After reflecting changes in current assets and current liabilities,
operating activities provided net cash of $3,879,000 in the first quarter of
1996 as compared to providing $776,000 in the first quarter of 1995. For the
first quarter of 1996, cash provided by operations was primarily the result of
a higher percentage of factored sales than in prior years, as well as the
collection of a 1995 overpayment of income taxes.
Net cash used by investing activities was $1,442,000 in the first quarter
of 1996 as compared to $1,740,000 used in the first quarter of 1995. Net
capital expenditures in the first quarter of 1996 were $1,442,000 as compared
to $1,740,000 in the first quarter of 1995 and were incurred primarily in
connection with a new management information system and the completion of the
centralized fabric storage, cutting and distribution center and administrative
offices. Capital expenditures were funded primarily with long-term borrowings.
In the first quarter of 1996, financing activities used net cash of
$2,619,000 as compared to $1,658,000 provided in the first quarter of 1995 and
reflected repayment of long-term borrowings of $3,750,000. During the first
quarter of 1996, the Company issued 300,000 shares of its common stock,
resulting in cash proceeds of $1,131,000.
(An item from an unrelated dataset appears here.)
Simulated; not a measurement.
{"conductor": "MoSi2 (C11b)", "boundary": "(301)[010] symmetric tilt boundary", "disorientation_deg": 16, "series": ["The resistance of grain boundaries in MoSi2 (C11b): symmetric tilt about [010]", "The resistance of grain boundaries in MoSi2 (C11b): twins by 180° about the boundary's normal", "The resistance of the (301)[010] symmetric tilt boundary in C11b conductors"], "method": "Landauer transmission at zero bias between two semi-infinite perfect crystals, from plane-wave PAW DFT in our DFT code, in r²SCAN, PBEsol and LAK (the meta-GGA of Lebeda, Aschebrock and Kümmel), all on one structure. The junction's potential comes from a slab of 193 atoms, with about 25 Å or more of each crystal, k-points that span 38 Å or more, a Gaussian smearing of 0.1 eV and no search for lower electronic states. In r²SCAN and PBEsol the program then solved that slab again with Fermi–Dirac occupations at 300 K, on k-points that it chose for an error of 1% in the resistance (595 inequivalent ones in r²SCAN, where the table of runs counts the first run's). Each crystal's potential comes from a bulk run of its own. The plane waves fade out smoothly around 450 eV in r²SCAN, 300 eV in PBEsol and 570 eV in LAK. The conductance per area, G, is averaged over the electrons' energies at 300 K, with the atoms at rest, and is summed over 754 inequivalent k-points in r²SCAN, which the program refined. With G₁ and G₂ the perfect crystals' ballistic conductances, the specific resistance is 1/G − (1/G₁ + 1/G₂)/2, a formula that takes the arriving electrons' directions to be randomised. 1 fΩ m² is 10⁻¹⁵ Ω m². In LAK we left out the program's second self-consistent run, at 300 K and on refined k-points.", "structure_found_by": "The clean boundary is flat, ordered and at 0 K. 1,621 trials on interatomic potentials, ranked by the learned potential PET-MAD, proposed its forms, at the crystal's own composition. r²SCAN relaxed the best in a periodic bicrystal, whose boundaries are about 12 Å apart, and this is the lowest that ended soundly, or the simplest that ties with it. It was then set between two perfect crystals at r²SCAN's lattice, which were held at the offset of that bicrystal's grains, and r²SCAN relaxed the 18 Å between them again, in a slab with about 7 Å or more of each.", "tests": "On 15 ordered grain boundaries in 11 conductors, 25 Å of each crystal in the slab changed the resistance by at most 0.5%. We also tested leaving out the program's second, refined self-consistent run. After a Gaussian smearing of 0.1 eV, that changed the resistance by about 1% at most in 15 boundaries of elemental metals, but by 5.5% in copper's coherent twin, which reflects only 3%, and by up to 10% in compounds. With Fermi–Dirac occupations at 300 K and k-points that span 57 Å, it changed by at most 2.5% in 18 small boundaries of six compounds, which include that worst one. Relaxing a region about 10 Å thicker around each of those boundaries changed its resistance by at most 2%. As a second code, SIESTA with TBtrans repeated 103 of our smaller ordered boundaries in PBEsol, on the same structures and by the same formula. Of those, 45 had a guest, and 86 were drawn at random. It gave no result on 1 more. It hadn't finished 12 more. Our DFT code's whole resistance differed from SIESTA's by a median 1.3%, and by at most 20%.", "lab_check": "We found no usable measurement of the resistance of a boundary or fault in such a compound. On elemental metals' clean boundaries this method missed its lab check, as in earlier studies, since real polycrystals resisted up to several times as much.", "doubts": ["In r²SCAN, PBEsol and LAK: a crystal has few channels. With 15 to 35 Å of such crystals in the slab, five boundaries' resistances varied by up to 5%, and one fault's by 15%.", "Some of these results are doubtful; see the notes after them."], "results": {"r²SCAN": {"specific_resistance_fOhm_m2": 12.9, "conductance_per_fOhm_m2": 0.04612, "perfect_crystal's_ballistic_conductance_per_fOhm_m2": 0.114, "percent_of_channels_reflected": 59.5, "program's_estimate_of_the_k_sum's_error_in_the_conductance_percent": 0.7}, "PBEsol": {"specific_resistance_fOhm_m2": 11.8, "conductance_per_fOhm_m2": 0.05039, "perfect_crystal's_ballistic_conductance_per_fOhm_m2": 0.124, "percent_of_channels_reflected": 59.5, "program's_estimate_of_the_k_sum's_error_in_the_conductance_percent": 0.6}, "LAK": {"specific_resistance_fOhm_m2": 14.2, "conductance_per_fOhm_m2": 0.04191, "perfect_crystal's_ballistic_conductance_per_fOhm_m2": 0.104, "percent_of_channels_reflected": 59.6, "program's_estimate_of_the_k_sum's_error_in_the_conductance_percent": 0.9}}, "range_across_methods_as_percent_of_their_mean": 18.7, "resistivity_that_one_such_boundary_across_a_line_every_10_nm_would_add_uOhm_cm": {"r²SCAN": 129, "PBEsol": 118, "LAK": 142}, "copper_calculated_likewise": {"boundary": "Σ5 (210)[001] symmetric tilt boundary", "specific_resistance_fOhm_m2": {"r²SCAN": 0.142, "PBEsol": 0.14, "LAK": 0.146}, "this_boundary's_over_that": {"r²SCAN": 91, "PBEsol": 84, "LAK": 97}}, "the_boundary": {"about": "In r²SCAN, for the clean boundary in the periodic bicrystal. A bond joins unlike atoms within 3.28 Å. An atom is disturbed if its neighbours lie, as a root mean square, over a tenth of the shortest bond from their places in either grain.", "lattice_constants_A": [3.202, 3.202, 7.818], "energy_J_m2": 1.783, "excess_volume_A3_per_A2": 0.34, "repeat's_area_A2": 37.9, "the_boundary's_plane_is": "no mirror or glide plane", "disturbed_atoms_per_nm2": 50.1, "net_bonds_missing_per_nm2": 13.2, "shortest_distances_A": {"bicrystal": {"Mo–Mo": 3.03, "Mo–Si": 2.4, "Si–Si": 2.23}, "bulk": {"Mo–Mo": 3.2, "Mo–Si": 2.6, "Si–Si": 2.58}}}, "its_electrons": {"method": "r²SCAN", "percent_reflected_at_0.15_eV_below_the_Fermi_level_at_it_and_0.15_eV_above": [56, 60, 65]}, "structure": {"repeat_in_the_plane_A": [[3.2018, 0.0, 0.0], [-1.6009, 11.836, 0.0]], "lower_crystal": {"fills_the_heights_below_A": 2.798, "vectors_A": [[3.2018, 0.0, 0.0], [1.6009, 11.836, 0.0], [-1.6009, -4.0897, 1.0575]], "atoms_A": [["Mo", 1.601, -2.586, 5.441], ["Si", 1.601, 0.011, 5.796], ["Si", 1.601, 2.563, 6.144]]}, "atoms_between_A": [["Si", 1.601, 2.997, 2.964], ["Mo", 1.601, 5.599, 3.325], ["Si", 1.601, 8.195, 3.681], ["Si", 1.601, 10.745, 4.029], ["Mo", 0.0, 1.503, 4.379], ["Si", 0.0, 4.103, 4.728], ["Si", 0.0, 6.665, 5.078], ["Mo", 0.0, 9.254, 5.462], ["Si", 1.601, 0.011, 5.806], ["Si", 1.601, 2.556, 6.13], ["Mo", 1.601, 5.178, 6.476], ["Si", 1.601, 7.771, 6.855], ["Si", 1.601, 10.314, 7.225], ["Mo", 0.0, 1.062, 7.539], ["Si", 0.0, 3.658, 7.849], ["Si", 0.0, 6.262, 8.236], ["Mo", 0.0, 8.817, 8.692], ["Si", 0.0, 11.417, 8.994], ["Si", 1.601, 2.159, 9.335], ["Mo", 1.601, 4.758, 9.535], ["Si", 1.601, 7.151, 10.045], ["Si", 1.601, 9.961, 10.388], ["Mo", 0.0, 0.665, 10.647], ["Si", 0.0, 3.464, 10.836], ["Si", 0.0, 8.446, 11.694], ["Mo", 0.0, 5.902, 11.977], ["Si", 1.601, 0.312, 12.549], ["Si", 0.0, 2.27, 12.718], ["Mo", 1.601, 9.964, 13.021], ["Si", 1.601, 7.329, 13.431], ["Si", 1.601, 4.693, 13.738], ["Mo", 1.601, 2.137, 14.49], ["Si", 0.0, 11.423, 14.739], ["Si", 0.0, 8.87, 14.809], ["Mo", 0.0, 6.268, 15.211], ["Si", 0.0, 3.704, 15.636], ["Si", 0.0, 1.074, 16.094], ["Mo", 1.601, 10.313, 16.352], ["Si", 1.601, 7.74, 16.639], ["Si", 1.601, 5.206, 17.012], ["Mo", 1.601, 2.607, 17.465], ["Si", 0.0, 11.816, 17.802], ["Si", 0.0, 9.256, 18.11], ["Mo", 0.0, 6.69, 18.444], ["Si", 0.0, 4.1, 18.813], ["Si", 0.0, 1.537, 19.18], ["Mo", 1.601, 10.758, 19.532], ["Si", 1.601, 8.165, 19.873], ["Si", 1.601, 5.621, 20.216], ["Mo", 1.601, 3.027, 20.594], ["Si", 1.601, 0.425, 20.944]], "upper_crystal": {"fills_the_heights_above_A": 21.11, "vectors_A": [[-3.2018, 0.0, 0.0], [-1.6009, -11.836, 0.0], [1.6009, 4.0897, 1.0575]], "atoms_A": [["Mo", 0.0, 14.422, 17.409], ["Si", 0.0, 11.825, 17.763], ["Si", 0.0, 9.273, 18.112]]}}, "notes_on_the_results": {"doubts": ["In PBEsol: the program didn't reach its target for the k-points."]}, "run_times": ["r²SCAN relaxation between two leads, in our DFT code (91 atoms): 13 s on one H200.", "r²SCAN transmission in our DFT code (193 atoms): 2,946 s on one H200.", "PBEsol transmission in our DFT code (193 atoms): 352 s on one H200.", "transmission in our DFT code, with no result as it passed its time limit: 7,204 s on one H200.", "transmission in our DFT code, with no result as it passed its time limit: 36,004 s on 32 vCPUs (AMD EPYC).", "LAK transmission in our DFT code (193 atoms): 169 s on one H200."]}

The Company factors most of its customer accounts receivable with The CIT
Group/BCC, Inc., ("CIT") under a $45,000,000 credit facility (the "CIT Credit
Facility") which is secured by receivables, inventory and equipment. The terms
of the CIT Credit Facility, as amended on March 29, 1996, allow borrowings
equal to (i) the lesser of (a) 95% of eligible factored receivables and 85% of
eligible non-factored receivables or (b) $30,000,000 and (ii) the lesser of (a)
60% of eligible inventory or (b) $11,000,000. The CIT Facility matures on July
31, 1998 and bears interest at CIT's base rate plus one percent (9.25% as of
March 31, 1996).
The Company also has a $6,000,000 term loan with CIT for Gaines (the
"Gaines Term Loan"), which is secured by Gaines' manufacturing real estate and
equipment. The Gaines Term Loan, as amended on March 29, 1996, provides for
principal payments under a five year note with a seven year amortization and
bears interest at CIT's base rate plus one percent (9.75% as of March
31, 1996). As of March 31, 1996, outstanding borrowings under the Gaines Term
Loan were $5,571,000.
9
<PAGE> 10
The Company has a $5,000,000 fully secured equipment line of credit with
Deposit Guaranty National Bank. The line, which is to be utilized to purchase
equipment and machinery as needed, matures on September 30, 1996 and is secured
by all assets purchased with such funds. The Company may, however, convert
minimum amounts of $500,000 outstanding to a term loan which will fully
amortize over an 84-month period and which would bear interest at (i) LIBOR
plus 175 basis points, (ii) the bank's prime rate, or (iii) seven-year Treasury
note plus 200 basis points. In January 1996, the Company converted the balance
of $810,000 under the term loan option. Outstanding borrowings on the
equipment line were $802,000 at March 31, 1996 and bear interest at LIBOR plus
175 basis points (7.18% as of March 31, 1996).
Also, the Company established a $2,000,000 fully secured real estate loan
with Deposit Guaranty National Bank (the"Deposit Guaranty Real Estate Loan")
which was utilized to purchase a new manufacturing facility in New Albany,
Mississippi. The Deposit Guaranty Real Estate Loan is secured by the building
and land and matures on October 1, 2000. Outstanding borrowings under this
facility at March 31, 1996 were $1,958,000 and bear interest at LIBOR plus 175
basis points (7.19% at March 31, 1996).
The Company has construction/term loan agreements in the amount of
$5,250,000 with the Bank of Mississippi (the "New BOM Construction Loans"), the
proceeds of which were used for the construction of a centralized fabric
storage, cutting and distribution center. The BOM Construction Loan
agreements, which originally matured on January 2, 1997, were converted on May
6, 1996 to a long term real estate loan that matures on May 6, 2001 and bears
interest at the bank's prime rate (8.25% at March 31, 1996). As of March 31,
1996, outstanding borrowings under the New BOM Construction Loans were
$5,250,000.
Management anticipates that the Company's capital expenditures for the
remaining three quarters of 1996 will be approximately $1,700,000. These
estimated capital expenditures consist primarily of the completion of the
administrative offices and the completion of the new management information
system.
RECENT ACCOUNTING STANDARDS
Statement of Financial Accounting Standards No. 123, "Accounting for
Stock-Based Compensation" ("FAS 123") issued by FASB is effective for
transactions entered into in fiscal years that begin after December 15, 1995.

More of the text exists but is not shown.